The legendary arancina
If you’ve ever been to Sicily, you must have heard about the arancina, one of the tastiest and peculiar food you can eat on the island. The arancina has been included into the traditional Italian agri-food products list as a Sicilian cuisine specialty. Basically, we are talking about a fried-rice ball which has different types of seasoning inside.
During the centuries, this food specialty has been center of debate for its name. To really understand this fight between the two half of Sicily, we gotta have a little look about the history around the arancina.
History of the arancina/o
The origins of this dish go back to the Arab domination of Sicily, somewhere between 9th and 11th century and they used to crumple a little saffron rice in the palm of the hand, and then season it with lamb before eating it; hence the metaphorical name: a rice ball in the shape of a small orange.
The Arab used to call those “meatballs” as the fruit that came closest for dimension. The comparison with oranges were natural in Sicily, given the abundance of them. Unfortunately, there are no signs of this specific preparation of the arancina inside literature, and that’s why the debate started.
The debate: arancina or arancino?
According to the writer Gaetano Basile, this dish should be called arancina because its shape resembles that of an orange (arancia, female). So, for the ones who live in towns that are in the western part of Sicily, for example Palermo or Trapani the official name for this specialty is and will always be arancina.
In the eastern part of Sicily, the arancina has a completely different shape. In fact, in the eastern part of Sicily, the arancina is in a shape of a conical pyramid, resembling the Etna Volcano and they call them arancino. This denomination is supported by the “Dizionario siciliano-italiano del palermitano”, written by Giuseppe Biundi, in which the orange is called “aranciu”, male.

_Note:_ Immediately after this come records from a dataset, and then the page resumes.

## triclinic Mg$_{4}$Zn$_{2}$Se$_{2}$S$_{3}$O (space group P$\bar{1}$)
ML-r2SCAN and r2SCAN+rVV10 results
refractive index n: 2.2

## SrGa2Si2Te8Se2 (space group Cccm)
ML-HSE06 results
refractive index n: 2.8

## cubic Hf$_{7}$SiO$_{16}$ (space group F$\bar{4}$3m)
ML-r2SCAN, of the electrons alone, at long wavelengths results
refractive index n: 2.1

## monoclinic K$_{2}$Sb$_{2}$S$_{6}$ (space group C2/m)
ML-HSE06 results
refractive index n: 2.4

## triclinic Rb$_{2}$LiCdW$_{2}$F$_{15}$ (space group P$\bar{1}$)
ML-HSE06, of the electrons alone, at long wavelengths results
refractive index n: 1.46

## orthorhombic Ti$_{2}$O(PO$_{4}$)$_{2}$ (space group Cmce)
ML-r²SCAN results
refractive index n: 2.0

## trigonal MgMn$_{2}$Be$_{2}$CuTe$_{6}$ (space group P3$_{2}$)
ML-r2SCAN+rVV10 and PBEsol+U results
refractive index n: 2.9

## tetragonal NaPdAsS$_{4}$ (space group P4$_{2}$/mnm)
ML-r2SCAN and r2SCAN+rVV10 results
refractive index n: 2.2

## trigonal K$_{2}$Li$_{5}$ZnFe$_{2}$F$_{14}$ (space group P3)
ML-HSE06 results
refractive index n: 1.45

## GeGaAlTe4 (space group P21)
ML-r2SCAN and r2SCAN+rVV10 results
refractive index n: 3.1

## tetragonal MgMnSn$_{2}$As$_{4}$ (space group I$\bar{4}$)
ML-r2SCAN and r2SCAN+rVV10 results
refractive index n: 3.4

## Pd(OH)2 (space group P-3m1)
ML-HSE06 results
refractive index n: 2.1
* InAlSe₂ (space group I4/mcm): ML-r²SCAN bulk modulus 34.2 GPa
* Ge₂Se₃S (space group P4₂/nmc): ML-r²SCAN bulk modulus 20.6 GPa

compound & symmetry & method & integrated intensity of the strongest infrared absorption band [km/mol] \\
\hline
PdCuNa4I4O14 & C2/c, monoclinic & ML-DFT-r2SCAN & 1946 \\
rubidium strontium oxide Rb2SrO2 & I4/mmm, tetragonal & ML-DFT-r2SCAN & 966 \\
VBe2Mn2Lu3O10 & Pm, monoclinic & ML-r2SCAN+U and HSE06 & 1773 \\
LaSbO4 & I41md & ML-DFT-r2SCAN & 1122 \\
tantalum vanadium oxide TaVO4 & P2/c, monoclinic & ML-r2SCAN+U and HSE06 & 1487 \\
V7Ni4AsO24 & Cm & ML-r2SCAN+U and HSE06 & 6564 \\
Be2Si2Sb3P & C2 & ML-DFT-r2SCAN & 303 \\
barium strontium sulfide BaSr5S6 & C2/m, monoclinic & ML-r2SCAN+rVV10 and r2SCAN & 1043 \\
strontium scandium oxide SrScO4 & C2/m, monoclinic & ML-r2SCAN and HSE06 & 844 \\
KIn3Cr2O14H6 & R-3m, rhombohedral & ML-DFT-r2SCAN & 4145 \\
SrAl2Se4 & Fddd & ML-DFT-r2SCAN & 516 \\
Zn3La2Sr12As3P9 & Fmm2, orthorhombic & ML-r2SCAN+rVV10 and r2SCAN & 1722 \\
AcO2H2I & P21/m, monoclinic & ML-r2SCAN+rVV10 and r2SCAN & 748 \\
Nb4Ti3Rb12I3Br33 & I4mm, tetragonal & ML-r2SCAN+rVV10 and r2SCAN & 868 \\
Cu2NbO7As & I-4, tetragonal & ML-r2SCAN and HSE06 & 2770 \\
Ba2TeO5 & Pnma, orthorhombic & ML-DFT-r2SCAN & 670 \\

The Accademia della Crusca’s role
The well-known Accademia della Crusca tried to solve this delicated problem about the official denomination of the Sicilian specialty, and it has succeeded. The Accademia della Crusca made a lot of research, and they all converged into one point: both names are good to describe that little fried-rice ball. So whether you’re from Palermo or Catania, whether you call it arancina or arancino, the most important thing is that the arancina/o is one of the most delicious things you can eat in Sicily.
Quoting the official website of the Accademia della Crusca:
“Che poi maschio o femmina, a punta o rotonda, è sempre la fine del mondo!”
Which means: “Male or female, pointy or round, it’s the end of the world”, and I couldn’t agree more!